What the task asks
Please check each statement against the text on Hawaii Winter Baseball below and answer yes if it agrees or no if it does not, quoting the exact words that decide it.
1. The Yankees were beating the Braves in the World Series on Sunday.
2. The Sharks' three games against the CaneFires drew close to 5,000 fans in all.
3. According to Kudo, the opening night crowd was one of the smallest in the league's four years at Rainbow Stadium.

Top of Text segment

THE only thing that went wrong for Frank Kudo Sunday was that his New York Yankees were getting blown out by the Atlanta Braves in the World Series. Fortunately for the president of Hawaii Winter Baseball, it was easy enough to tune out the distressing news from his portable radio during a balmy afternoon at Rainbow Stadium.
Take me out
to the winter ballgame
All Kudo had to do was look out from his seat above the Honolulu Sharks' dugout to enjoy a perfect day at the park. The opening homestand for the Sharks was a success, drawing nearly 5,000 fans for the three-game series against the West Oahu CaneFires.
"We have to feel good about the attendance," Kudo said. "Opening night (last Friday) had one of the biggest crowds (2,174) in our four years at Rainbow Stadium. I think it's just taken people some time to learn what the league is all about.
"The level of awareness has to be built up. Having a number of our former players make it up to the big leagues helps our credibility. And we're getting better and better players."
A study done by Hawaii Winter Baseball showed that 30
percent of the league's Class A and AA players have been called up by their parent clubs and have made at least one appearance in a major-league game. The
percentage is even higher for the Japanese players with HWB
becoming known as the place where stars are born.

Bottom of Text segment
Top of Dataset extract

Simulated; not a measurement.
{"formula": "CsK4Pu3O12", "space_group": "C2/m", "property": "electric field gradients and quadrupole couplings", "method": {"name": "r²SCAN+U (U = 1 eV on Pu)", "program": "dft", "known_error": "In our tests on 74 crystals, none a known magnet or with a U, 83 quadrupole couplings lay typically 10% from the measured ones, but small ones can be far off, and in four salts with nearly degenerate d orbitals Fe's Mössbauer splittings were mostly 1.6 to 3 times too large."}, "notes": ["The gradients are for atoms at rest. Vzz is the tensor's principal value of largest size. A coupling is the size of eQVzz/h, for the isotope's tabulated quadrupole moment Q (Stone, IAEA, INDC(NDS)-0833, 2021). A site's number counts its element's sites in the structure's order.", "Spin–orbit coupling is left out, which can move the gradients at and beside Pu. In our tests it moved some heavy elements' by next to nothing, and Bi's in Bi₂Se₃ by over half.", "The gradients are those of the magnetic state, whose order, uneven filling of the orbitals or slight distortion can give a site a gradient or an asymmetry that the structure's symmetry forbids. Where it makes a site's atoms differ, the largest is given. An NQR line leaves out the hyperfine field of that order, which would split it.", "The remaining notes are on the crystal's structure and ground state.", "With spin–orbit coupling a gap in r²SCAN+U is usually too narrow, so it needn't be nearer the real one than the gap without.", "r²SCAN+U can choose the wrong magnetic order, or give one to a crystal that really has none.", "With a U, an order of the f orbitals can distort a crystal far more than it really does."], "caution": "Some of these results are doubtful; see the notes after them.", "structure": {"cell": {"a": 8.76, "b": 12.457, "c": 7.597, "beta": 124.61}, "sites": [["Cs", "2a", 0, 0, 0], ["K", "2c", 0, 0, 0.5], ["K", "2d", 0, 0.5, 0.5], ["K", "4e", 0.25, 0.25, 0], ["Pu", "2b", 0, 0.5, 0], ["Pu", "4f", 0.25, 0.25, 0.5], ["O", "4h", 0, 0.2184, 0.5], ["O", "4i", 0.2652, 0, 0.9328], ["O", "8j", 0.0844, 0.3779, 0.2361], ["O", "8j", 0.1909, 0.1498, 0.2994]], "relaxed_in": "r²SCAN+U (U = 1 eV on Pu)", "starting_structure": "a calculated one from the Alexandria database"}, "values": {"sites": {"Cs": {"Vzz_1e21_V_per_m2": -3.16, "asymmetry": 0.15, "isotope": "133Cs", "quadrupole_coupling_size_MHz": 0.262, "highest_NQR_line_MHz": 0.056}, "K1": {"Vzz_1e21_V_per_m2": 4.23, "asymmetry": 0.51, "Vzz_axis": "at 90° to its shortest bond (to O)", "isotope": "39K", "quadrupole_coupling_size_MHz": 6.17, "highest_NQR_line_MHz": 3.22}, "K2": {"Vzz_1e21_V_per_m2": 2.23, "asymmetry": 0.46, "Vzz_axis": "at 45° to its shortest bond (to O)", "isotope": "39K", "quadrupole_coupling_size_MHz": 3.25, "highest_NQR_line_MHz": 1.68}, "K3": {"Vzz_1e21_V_per_m2": 2.71, "asymmetry": 0.57, "Vzz_axis": "at 60° to its shortest bond (to O)", "isotope": "39K", "quadrupole_coupling_size_MHz": 3.95, "highest_NQR_line_MHz": 2.08}, "Pu1": {"Vzz_1e21_V_per_m2": null}, "Pu2": {"Vzz_1e21_V_per_m2": null}, "O1": {"Vzz_1e21_V_per_m2": 4.28, "asymmetry": 0.01, "isotope": "17O", "quadrupole_coupling_size_MHz": 2.65, "highest_NQR_line_MHz": 0.795}, "O2": {"Vzz_1e21_V_per_m2": 5.35, "asymmetry": 0.06, "isotope": "17O", "quadrupole_coupling_size_MHz": 3.31, "highest_NQR_line_MHz": 0.993}, "O3": {"Vzz_1e21_V_per_m2": 5.18, "asymmetry": 0.28, "isotope": "17O", "quadrupole_coupling_size_MHz": 3.21, "highest_NQR_line_MHz": 0.948}, "O4": {"Vzz_1e21_V_per_m2": 4.33, "asymmetry": 0.2, "isotope": "17O", "quadrupole_coupling_size_MHz": 2.68, "highest_NQR_line_MHz": 0.798}}}, "ground_state": {"method": "r²SCAN+U", "program": "dft", "energy_above_hull_meV_per_atom": 71, "magnetic_order": "ferrimagnetic"}, "notes_on_the_results": {"notes": ["In 10²¹ V/m², Vzz comes out as +117 (asymmetry 0.03) at Pu1 and +105 (asymmetry 0.23) at Pu2. That isn't given as a value, since the f shell may be partly filled, and this calculation can't be relied on for which of its orbitals are filled.", "The remaining notes are on the crystal's structure and ground state.", "The crystal's relaxation moved far from the starting structure.", "The crystal's relaxation began in space group Im-3m with 20 atoms in the primitive cell, and didn't keep that symmetry.", "The ground state's moments on plutonium are the spins alone, without the orbital moments that spin–orbit coupling brings. The real moments on plutonium, and their order, may be quite different, or they may vanish.", "The electrons with a U may settle in several states, and this is the lowest that a search found in this cell."]}, "run_times": {"this_property": ["r²SCAN+U single point with electric field gradients (20 atoms, 120 k-points, spin-polarised): 79 s on 16 vCPUs (Intel Xeon)."]}}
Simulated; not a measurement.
{"formula": "MgRh2Zn8", "space_group": "C2/m", "property": "relaxed structure and formation energy", "method": {"name": "r²SCAN", "program": "dft", "known_error": "On alloys and other crystals with few anions or none in our tests, it missed measured formation enthalpies by 0.05 eV per atom and volumes by 1.5% on average. Its competing phases and elements may have used any of our builds. Put on one zero, their energies agreed within 0.13 meV per atom in nine of ten, but about one magnetic run in fifty ended in another state."}, "notes": ["A learned potential took the relaxation's first steps, and DFT finished it. No distortion of lower symmetry was looked for, except any that an order of spins or orbitals brings, so the crystal may be unstable against one.", "The hull is built from a list of measured and predicted phases of these elements, in the same method. Most of those were relaxed by a learned potential and then loosely by DFT, which in a few left the potential's cell as it was.", "In our tests the cohesive energies of 22 transition metals missed by 0.4 eV per atom on average, and a compound carries its elements' errors in proportion.", "The states at the Fermi level are averaged over about 0.1 eV.", "A label such as Zn1 counts that element's sites, in the structure's order.", "The formation energy is relative to hcp Mg, fcc Rh and hcp Zn.", "Our list of phases has no other structure of this formula, so none was compared."], "structure": {"cell": {"a": 12.794, "b": 4.183, "c": 6.729, "beta": 116.54}, "sites": [["Mg", "2a", 0, 0, 0], ["Rh", "4i", 0.2514, 0, 0.3111], ["Zn", "4i", 0.1009, 0, 0.4752], ["Zn", "4i", 0.2096, 0, 0.8941], ["Zn", "4i", 0.3686, 0, 0.7421], ["Zn", "4i", 0.4385, 0, 0.2678]], "relaxed_in": "r²SCAN", "before_relaxation": {"source": "a calculated one from the Alexandria database", "space_group": "C2/m", "cell": {"a": 12.943, "b": 4.242, "c": 6.833, "beta": 116.74}, "sites": [["Mg", "2a", 0, 0, 0], ["Rh", "4i", 0.2521, 0, 0.3101], ["Zn", "4i", 0.1019, 0, 0.4746], ["Zn", "4i", 0.2073, 0, 0.8942], ["Zn", "4i", 0.3682, 0, 0.7451], ["Zn", "4i", 0.4397, 0, 0.267]]}}, "values": {"formation_energy_eV_per_atom": -0.252, "energy_above_hull_meV_per_atom": 85, "cohesive_energy_eV_per_atom": 2.47, "band_gap_eV": 0.0, "states_at_fermi_level_per_eV_per_atom": 0.28, "unenhanced_sommerfeld_coefficient_mJ_per_K2_per_mol_of_atoms": 0.65, "density_g_per_cm3": 7.76, "volume_Å3_per_atom": 14.65, "magnetic_order": "none", "dimensions_of_bonding": 3, "is_polar": false, "nearest_neighbours_Å": {"Zn–Zn": 2.48, "Rh–Zn": 2.52, "Mg–Zn": 2.76}, "neighbours": {"Mg": "12 Zn at 2.76 to 3.08 Å and 2 Rh at 2.95 Å", "Rh": "10 Zn at 2.52 to 2.75 Å and 1 Mg at 2.95 Å", "Zn1": "8 Zn at 2.53 to 2.90 Å, 3 Rh (1 at 2.61 and 2 at 2.75 Å) and 1 Mg at 2.86 Å", "Zn2": "7 Zn at 2.48 to 2.88 Å, 3 Rh (1 at 2.61 and 2 at 2.67 Å) and 1 Mg at 3.07 Å", "Zn3": "6 Zn (4 at 2.50 to 2.68 and 2 at 3.08 to 3.24 Å), 3 Rh (2 at 2.52 and 1 at 2.60 Å) and 2 Mg at 2.76 Å", "Zn4": "10 Zn at 2.50 to 3.24 Å, 1 Rh at 2.54 Å and 2 Mg at 3.08 Å"}, "shortest_distances_of_other_pairs_Å": {"Rh–Rh": 3.3}, "lowest_mixture_of_other_formulas": [{"formula": "Rh2Zn11", "space_group": "I-43m", "share_of_atoms": 0.473, "formation_energy_eV_per_atom": -0.275, "structure_is_from": "the Materials Project"}, {"formula": "Mg2RhZn3", "space_group": "R-3m", "share_of_atoms": 0.273, "formation_energy_eV_per_atom": -0.399, "structure_is_from": "Alexandria"}, {"formula": "RhZn3", "space_group": "I4/mmm", "share_of_atoms": 0.255, "formation_energy_eV_per_atom": -0.386, "structure_is_from": "Alexandria"}], "energy_above_that_mixture_meV_per_atom": 85}, "notes_on_the_results": {"notes": ["No lower state came from starting with parallel or opposed spins."]}, "run_times": {"relaxation_and_ground_state": ["The learned potential PET-MAD, first guess at the structure, which DFT may not use (11 atoms): 19 s on 4 vCPUs (AMD EPYC).", "r²SCAN single point, 5 runs (11 atoms): from 16 s (225 k-points, light settings) to 19 s (60 k-points, spin-polarised) on 4 vCPUs (Intel Xeon), summing to 85 s.", "r²SCAN single point, 9 runs: from 4 s (11 atoms, 225 k-points, spin-polarised, light settings) to 31 s (22 atoms, 120 k-points, spin-polarised, light settings) on 16 vCPUs, summing to 2.5 min.", "r²SCAN relaxation (11 atoms, 270 k-points, 8 steps): 13 s on 16 vCPUs (AMD EPYC).", "r²SCAN single point with band energies (11 atoms, 288 k-points, bands at 424 k-points): 30 s on 16 vCPUs (Intel Xeon).", "Together these used 59 vCPU-minutes."]}}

Bottom of Dataset extract

Response to the task
1. No: "his New York Yankees were getting blown out by the Atlanta Braves in the World Series"
2. Yes: "drawing nearly 5,000 fans for the three-game series against the West Oahu CaneFires"
3. No: "Opening night (last Friday) had one of the biggest crowds (2,174) in our four years at Rainbow Stadium"